Verification surface

GateCommandOutput
Parameter geometrymake branch-prediction-checkdocs/evidence/cpu_ap/branch-prediction-params.json
Cross-domain PMU IDsmake pmu-event-alignment-checkdocs/evidence/cpu_ap/pmu-event-alignment.json
Verilator strict lintmake bpu-lintbuild/reports/bpu/lint-status.yaml
Cocotb regressionmake cocotb-bpuverify/cocotb/bpu/results/*.xml
SymbiYosys formalmake formal-bpubuild/reports/bpu/formal-status.yaml
MPKI eval (RTL, cocotb)make mpki-eval-rtldocs/evidence/cpu_ap/mpki_results_synthetic.json
MPKI eval (model only)make mpki-eval-modelbenchmarks/results/branch-prediction-mpki-model.json
MPKI vs CBP-5 tabledocs/evidence/cpu_ap/mpki_synthetic_vs_cbp5_reference.md

Files

  • rtl/cpu/bpu/bpu_pkg.sv — parameter and type package.
  • rtl/cpu/bpu/bimodal.sv, tage_table.sv, tage.sv — TAGE direction.
  • rtl/cpu/bpu/sc.sv — statistical corrector.
  • rtl/cpu/bpu/loop_predictor.sv — loop predictor.
  • rtl/cpu/bpu/ittage.sv — indirect target predictor.
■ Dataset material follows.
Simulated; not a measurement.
{"formula": "Sc2MgPd4Al", "space_group": "R-3m", "property": "optical response and colour of a metal", "method": {"name": "r²SCAN", "program": "dft", "known_error": "In our tests on 21 metals, its reflectance near 633 nm missed the measured one by 4 percentage points in the median, but by 19 to 28 in copper, TiN and AuAl₂, and in an earlier test by 38 in VN."}, "notes": ["The spectrum is that of independent particles, without local fields or spin–orbit coupling. The free electrons' damping isn't calculated, but taken as 0.1 eV. The transitions between bands are smeared by 0.1 eV, and their lifetimes, which would smooth peaks and dips, are left out.", "A reflectance is a flat surface's at normal incidence, and the colour is that of its mirror reflection in daylight. They and ε are means over polarisations. The film is free-standing and has that mean ε, and the sunlight is AM1.5G. The sphere is far smaller than the wavelength, and a value for a range is a mean over photon energy.", "The lowest plasmon is taken as the first energy at which ε₁ rises through zero with an ε₂ under 2, or under 5 if that zero is sharp. The strongest peak of energy loss can lie far higher. Over 8 eV ε₁ often grazes zero, so the plasmon can be many eV wide, and another zero could have counted. Its energy hasn't been tested against measurement."], "structure": {"cell": {"a": 4.525, "c": 22.181}, "sites": [["Sc", "6c", 0, 0, 0.2495], ["Mg", "3a", 0, 0, 0], ["Pd", "6c", 0, 0, 0.1277], ["Pd", "6c", 0, 0, 0.378], ["Al", "3b", 0, 0, 0.5]], "relaxed_in": "r²SCAN", "starting_structure": "a calculated one from the Alexandria database"}, "values": {"unscreened_plasma_energy_of_free_electrons_eV": 5.76, "polarisation_of_plasmon_and_onset": "none, as they are those of the mean ε", "lowest_plasmon_eV": 12.2, "interband_onset_eV": null, "reflectance_percent": {"450 nm": 33, "550 nm": 41, "633 nm": 48, "650 nm": 54}, "permittivity_at_633_nm": {"ε1": -3.0, "ε2": 5.9}, "interband_ε2": {"0.5 eV": 57, "0.75 eV": 48, "1 eV": 26, "1.25 eV": 9.7, "1.5 eV": 4.8, "2 eV": 6.1, "3 eV": 7.7, "5 eV": 8.5}, "plasmonic_quality_−ε1/ε2_at_633_nm": 0.51, "colour_CIELAB": {"L*": 71, "a*": 4, "b*": 10, "C*": 11}, "sunlight_absorbed_by_an_opaque_piece_percent": 34, "daylight_through_a_10_nm_film_percent": 51, "width_of_hyperbolic_range_eV": 0.0, "absorption_of_a_small_sphere_in_water_um2_per_um3": {"400 to 700 nm": 30, "700 to 1350 nm": 4.2}, "mean_interband_ε2_from_800_to_2500_nm": 26}, "ground_state": {"method": "r²SCAN", "program": "dft", "energy_above_hull_meV_per_atom": 0, "magnetic_order": "none"}, "notes_on_the_results": {"notes": ["The free electrons' plasma energy is 5.76 eV (5.8 across c and 5.7 along c). The mean ε₁ first rises through zero at 2.47 eV, but with an ε₂ of 7.0 that is too damped to count as a plasmon. The lowest zero that is sharp, or has little loss, is the plasmon at 12.20 eV.", "Up to 8 eV, the mean ε₂ of the transitions between bands has local peaks of 9.8 at 3.6 eV and 11 at 5.2 eV. It is already over 1 at 0.3 eV, the lowest energy that is looked at, so no onset is given. A clear window, in which it stays under 1 just above the plasmon, is looked for only where the plasmon lies under 5 eV.", "Between 0.5 and 5 eV, a small sphere of it in water absorbs with its most prominent peak at 1.89 eV, where its cross-section for each volume is 40 μm² per μm³ and ε is −4.6 + 4.4i for the polarisation that absorbs most. The sphere's plasmon needs ε₁ near −3.5 and a small ε₂.", "From 4.26 eV to 4.34 eV, ε₁ is negative for one polarisation and positive for another, and that is the widest of several such stretches. But to count as hyperbolic it has to be larger in size than ε₂ in both, and no such range is 0.05 eV wide. Within that stretch it comes nearest at 4.30 eV, where ε is 0.26 + 9.3i across c and −0.25 + 9.1i along c."]}, "run_times": {"this_property": ["r²SCAN single point with independent-particle optics (8 atoms, 500 k-points, 125 bands, k·p interpolation between the k-points): 76 s on 4 vCPUs (AMD EPYC)."]}}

  • rtl/cpu/bpu/ftb.sv, uftb.sv — fetch target buffer + zero-bubble buddy.
  • rtl/cpu/bpu/ras.sv — return address stack.
  • rtl/cpu/bpu/ftq.sv — fetch target queue.
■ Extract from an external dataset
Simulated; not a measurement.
{"formula": "C14H20O5", "space_group": "P2_1", "property": "effective masses", "method": {"name": "r²SCAN+rVV10 without spin–orbit coupling or phonons, as the bare bands' conductivity masses, averaged over each edge's carriers at 300 K", "program": "The DFT code and BoltzTraP2 26.3.1"}, "notes": ["A carrier's mass is the harmonic mean over directions.", "The distance to the next band is the least at one k-point, among the states within 0.1 eV of the edge.", "A density-of-states mass gives the effective density of states at 300 K, and can lie under the conductivity mass where a band isn't parabolic.", "Values are capped at 50 mₑ. A heavier mass is only rough, and the interpolation's noise can make it far too light.", "Coordinates of k are in the reciprocal axes of the conventional cell.", "The remaining notes are on the crystal's structure and ground state.", "In a crystal of molecules, the gap in r²SCAN+rVV10 was typically 35 to 45% narrower than by G₀W₀ in our tests."], "caution": "Some of these results are doubtful; see the notes after them.", "structure": {"cell": {"a": 8.629, "b": 6.146, "c": 11.831, "beta": 100.09}, "sites": [["C", "2a", 0.0165, 0, 0.0866], ["C", "2a", 0.0403, 0.8208, 0.8118], ["C", "2a", 0.0919, 0.6296, 0.8699], ["C", "2a", 0.1177, 0.3798, 0.2024], ["C", "2a", 0.1232, 0.7107, 0.4637], ["C", "2a", 0.1427, 0.9049, 0.3899], ["C", "2a", 0.1737, 0.0606, 0.0993], ["C", "2a", 0.2253, 0.2504, 0.1582], ["C", "2a", 0.2597, 0.5497, 0.8826], ["C", "2a", 0.2819, 0.4149, 0.7782], ["C", "2a", 0.2785, 0.4482, 0.5765], ["C", "2a", 0.4288, 0.3192, 0.5845], ["C", "2a", 0.4367, 0.2876, 0.7947], ["C", "2a", 0.4451, 0.1606, 0.6848], ["H", "2a", 0.0226, 0.3509, 0.9585], ["H", "2a", 0.0297, 0.9823, 0.3585], ["H", "2a", 0.0375, 0.5937, 0.4188], ["H", "2a", 0.0839, 0.7612, 0.5428], ["H", "2a", 0.1234, 0.9221, 0.7769], ["H", "2a", 0.157, 0.5284, 0.248], ["H", "2a", 0.1934, 0.8587, 0.3152], ["H", "2a", 0.1743, 0.3419, 0.5598], ["H", "2a", 0.1841, 0.2979, 0.7608], ["H", "2a", 0.2193, 1.0244, 0.4397], ["H", "2a", 0.2543, 0.9605, 0.0611], ["H", "2a", 0.2814, 0.4397, 0.9565], ["H", "2a", 0.3481, 0.2981, 0.1678], ["H", "2a", 0.3501, 0.8612, 0.6798], ["H", "2a", 0.3945, 0.0112, 0.8729], ["H", "2a", 0.4393, 0.6989, 0.975], ["H", "2a", 0.431, 0.232, 0.5046], ["H", "2a", 0.4424, 0.5745, 0.3069], ["H", "2a", 0.4723, 0.9328, 0.4028], ["H", "2a", 0.4657, 0.9035, 0.189], ["O", "2a", 0.2763, 0.5595, 0.6834], ["O", "2a", 0.2734, 0.6052, 0.4924], ["O", "2a", 0.3168, 0.0109, 0.6655], ["O", "2a", 0.3726, 0.7219, 0.8997], ["O", "2a", 0.4511, 0.1484, 0.8918]], "relaxed_in": "r²SCAN+rVV10", "starting_structure": "a measured one from the Crystallography Open Database"}, "values": {"electron_mass_mₑ": 4.3, "electron_masses_by_direction_mₑ": {"along b": 1.6, "at 3° from the normal to the ab plane": 28, "at 3° from a": "over 50"}, "electron_density_of_states_mass_mₑ": 5.1, "effective_density_of_conduction_states_at_300_K_per_cm3": 2.9e+20, "conduction_bottom_at": "zone-boundary point k = (0.5, 0, −0.5)", "distance_to_the_next_conduction_band_eV": 0.32, "hole_mass_mₑ": 36, "hole_masses_by_direction_mₑ": {"along b": 17, "at 17° from a": "over 50", "at 17° from the normal to the ab plane": "over 50"}, "hole_density_of_states_mass_mₑ": 18, "effective_density_of_valence_states_at_300_K_per_cm3": 2e+21, "valence_top_at": "zone-boundary point k = (0.5, 0.5, −0.5)", "distance_to_the_next_valence_band_eV": 0.0}, "ground_state": {"method": "r²SCAN+rVV10", "program": "dft", "energy_above_hull_meV_per_atom": 173, "magnetic_order": "none"}, "notes_on_the_results": {"notes": ["Electrons, whose edge lies at the zone-boundary point k = (0.5, 0, −0.5): 1.56 mₑ along b, 28.5 at 3° from the normal to the ab plane and 72 at 3° from a, with a harmonic mean of 4.34. Their density-of-states mass, with all bands and valleys, is 5.11 mₑ. At the edge's own wavevector, the next band lies 0.54 eV higher. Among the states within 0.1 eV of the edge, that vertical distance falls to about 0.32 eV.", "Holes, whose edge lies at the zone-boundary point k = (0.5, 0.5, −0.5): 16.7 mₑ along b, 57 at 17° from a and 200 at 17° from the normal to the ab plane, with a harmonic mean of 36.5. Their density-of-states mass, with all bands and valleys, is 18.3 mₑ. Two bands meet at the edge, to within 5 meV.", "HSE06 puts the valence top at zone-boundary point k = (0.5, 0, −0.5), so the holes' masses may differ from these.", "The remaining notes are on the crystal's structure and ground state.", "Its volume ends 8% smaller than in the measured structure from which it began. The calculation leaves out thermal and zero-point expansion."], "on_the_method": {"known_error": "We have no test on crystals of molecules or on bands as narrow as its electrons' and holes', whose masses depend strongly on the functional, and whose real carriers often hop as small polarons."}}, "run_times": {"this_property": ["r²SCAN+rVV10 single point with band energies, 6 runs (78 atoms, 18 k-points): from 13 s (bands at 1 k-point) to 5.4 min (bands at 320 k-points) on 16 vCPUs, summing to 10 min.", "BoltzTraP2, band interpolation and Boltzmann transport (78 atoms, 9 bands, 430 irreducible k-points): 4 s on 4 vCPUs (Intel Xeon).", "Together these used 2.8 vCPU-hours."]}}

  • rtl/cpu/bpu/bpu_csr.sv — PMU counters and useful-bit reset.
  • rtl/cpu/bpu/bpu_top.sv — integration top.
  • rtl/cpu/bpu/ftq_to_l1i_shim.sv — translation to the cache domain's L1I-prefetch interface.
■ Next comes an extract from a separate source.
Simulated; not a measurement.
{"formula": "RbFeCr2O8", "space_group": "Pnma", "property": "orbital make-up of the electronic states", "method": {"name": "r²SCAN+U (U = 2.5 eV on Fe and 1 eV on Cr), with Löwdin's projections of the states", "program": "our DFT code", "known_error": "In our tests on eleven compounds of Cr to Ni, VASP's U, which acts on other orbitals than our DFT code's, gave the d states 1 to 9 points more of the valence edge, in one made the lowest empty state another band's, and moved the d states' centre up by up to 0.4 eV and the anion's p down by up to 0.6 in the five where those were compared, while another choice of orbitals often changes a share by 10 to 60% of itself."}, "notes": ["Our DFT code projects the states on free atoms' orbitals, made orthogonal by Löwdin's method, and our own script averages over energy, so counts and shares are approximate.", "A shell's centre is the mean energy of the middle 80% of its filled states, over all its element's atoms, and its marks are the means around their 10% and 90% points. Its count includes its share of the bonds, so a formally empty shell has one too.", "What a shell has below the lowest energy that is counted, as in the 2s bands of N, O and F, is left out, so its count can be short.", "Energies are from the valence-band top, and states are counted down to −12 eV, or −17 for Rb 4p. A shell may have gaps between its marks, so its centre is a mean and needn't be a level. Weight in a distant band can pull a mark far out, and the centre too.", "The U lowers the filled states of the shell that it acts on and raises the empty ones, so these figures depend on its size.", "The shares of the highest filled and the lowest empty state are means over any states that are degenerate with them. Those within 0.3 eV can differ, since a flatter band nearby can outweigh that state.", "The rest of the states lies in shells that aren't named, such as most elements' outer s, or in no orbital, as between the atoms. Most metals' empty p shells aren't projected on, so their neighbours' counts and shares take in part of that weight.", "These states are calculated without spin–orbit coupling, which would split Rb 4p.", "The remaining notes are on the crystal's structure and ground state.", "In our tests on oxides, the gap in r²SCAN with a U missed measured ones by 0.5 eV on average, and was about as often too wide as too narrow.", "r²SCAN+U can choose the wrong magnetic order, or give one to a crystal that really has none."], "structure": {"cell": {"a": 14.593, "b": 5.467, "c": 8.803}, "sites": [["Rb", "4c", 0.1221, 0.25, 0.0487], ["Fe", "4c", 0.1576, 0.25, 0.506], ["Cr", "4c", 0.3373, 0.25, 0.2545], ["Cr", "4c", 0.4359, 0.25, 0.8155], ["O", "4c", 0.0298, 0.25, 0.5822], ["O", "4c", 0.2862, 0.25, 0.4239], ["O", "4c", 0.4448, 0.25, 0.28], ["O", "4c", 0.4594, 0.25, 0.6379], ["O", "8d", 0.1259, 0.5029, 0.3536], ["O", "8d", 0.1941, 0.5041, 0.6576]], "relaxed_in": "r²SCAN+U (U = 2.5 eV on Fe and 1 eV on Cr)", "starting_structure": "a calculated one from the Materials Project"}, "values": {"filled_shells": {"Rb 4p": {"electrons_per_atom": 6.0, "centre_eV": -8.13, "lower_mark_eV": -8.2, "upper_mark_eV": -8.1}, "Fe 3d": {"electrons_per_atom": 5.6, "centre_eV": -5.54, "lower_mark_eV": -6.7, "upper_mark_eV": -1.6}, "Cr 3d": {"electrons_per_atom": 3.9, "centre_eV": -3.63, "lower_mark_eV": -4.7, "upper_mark_eV": -2.4}, "O 2p": {"electrons_per_atom": 4.7, "centre_eV": -2.18, "lower_mark_eV": -4.5, "upper_mark_eV": -0.4}}, "shares_within_0.3_eV_of_the_valence_band_top_percent": {"O 2p": 93, "Fe 3d": 5, "Cr 3d": 1, "the rest": 1}, "shares_within_0.3_eV_of_the_conduction_band_bottom_percent": {"Fe 3d": 47, "Cr 3d": 31, "O 2p": 19, "the rest": 3}, "shares_of_the_highest_filled_state_percent": {"O 2p": 93, "Fe 3d": 5, "Cr 3d": 1, "the rest": 1}, "shares_of_the_lowest_empty_state_percent": {"Fe 3d": 47, "Cr 3d": 32, "O 2p": 18, "the rest": 3}}, "ground_state": {"method": "r²SCAN+U", "program": "our DFT code", "energy_above_hull_meV_per_atom": 0, "magnetic_order": "antiferromagnetic"}, "notes_on_the_results": {"notes": ["The highest energy at which Rb 4p holds most of the states is −8.03 eV, and the next band begins 1.30 eV above that."]}, "run_times": {"this_property": ["Our DFT code, r²SCAN+U single point with density of states (48 atoms, 45 k-points, 280-point k-mesh for the density of states, spin-polarised): 11 min on 16 vCPUs (AMD EPYC)."]}}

  • verify/cocotb/bpu/ — cocotb unit and integration tests (9 wrappers / 33 tests).
  • verify/formal/bpu/ — SymbiYosys formal harnesses.
  • benchmarks/cpu/branch/ — MPKI harness and synthetic traces (8 synthetic generators).
  • generators/xiangshan/eliza-kunminghu-manifest.json — BPU IP-pin manifest.
  • docs/generators/xiangshan/eliza-kunminghu-manifest.json — historical manifest predating the IP-pin/whole-core split; both files are kept in lockstep via scripts/check_branch_prediction.py.
  • docs/evidence/cpu_ap/branch-prediction-params.json — evidence emitted by scripts/check_branch_prediction.py.
  • docs/evidence/cpu_ap/pmu-event-alignment.json — cross-domain PMU alignment evidence.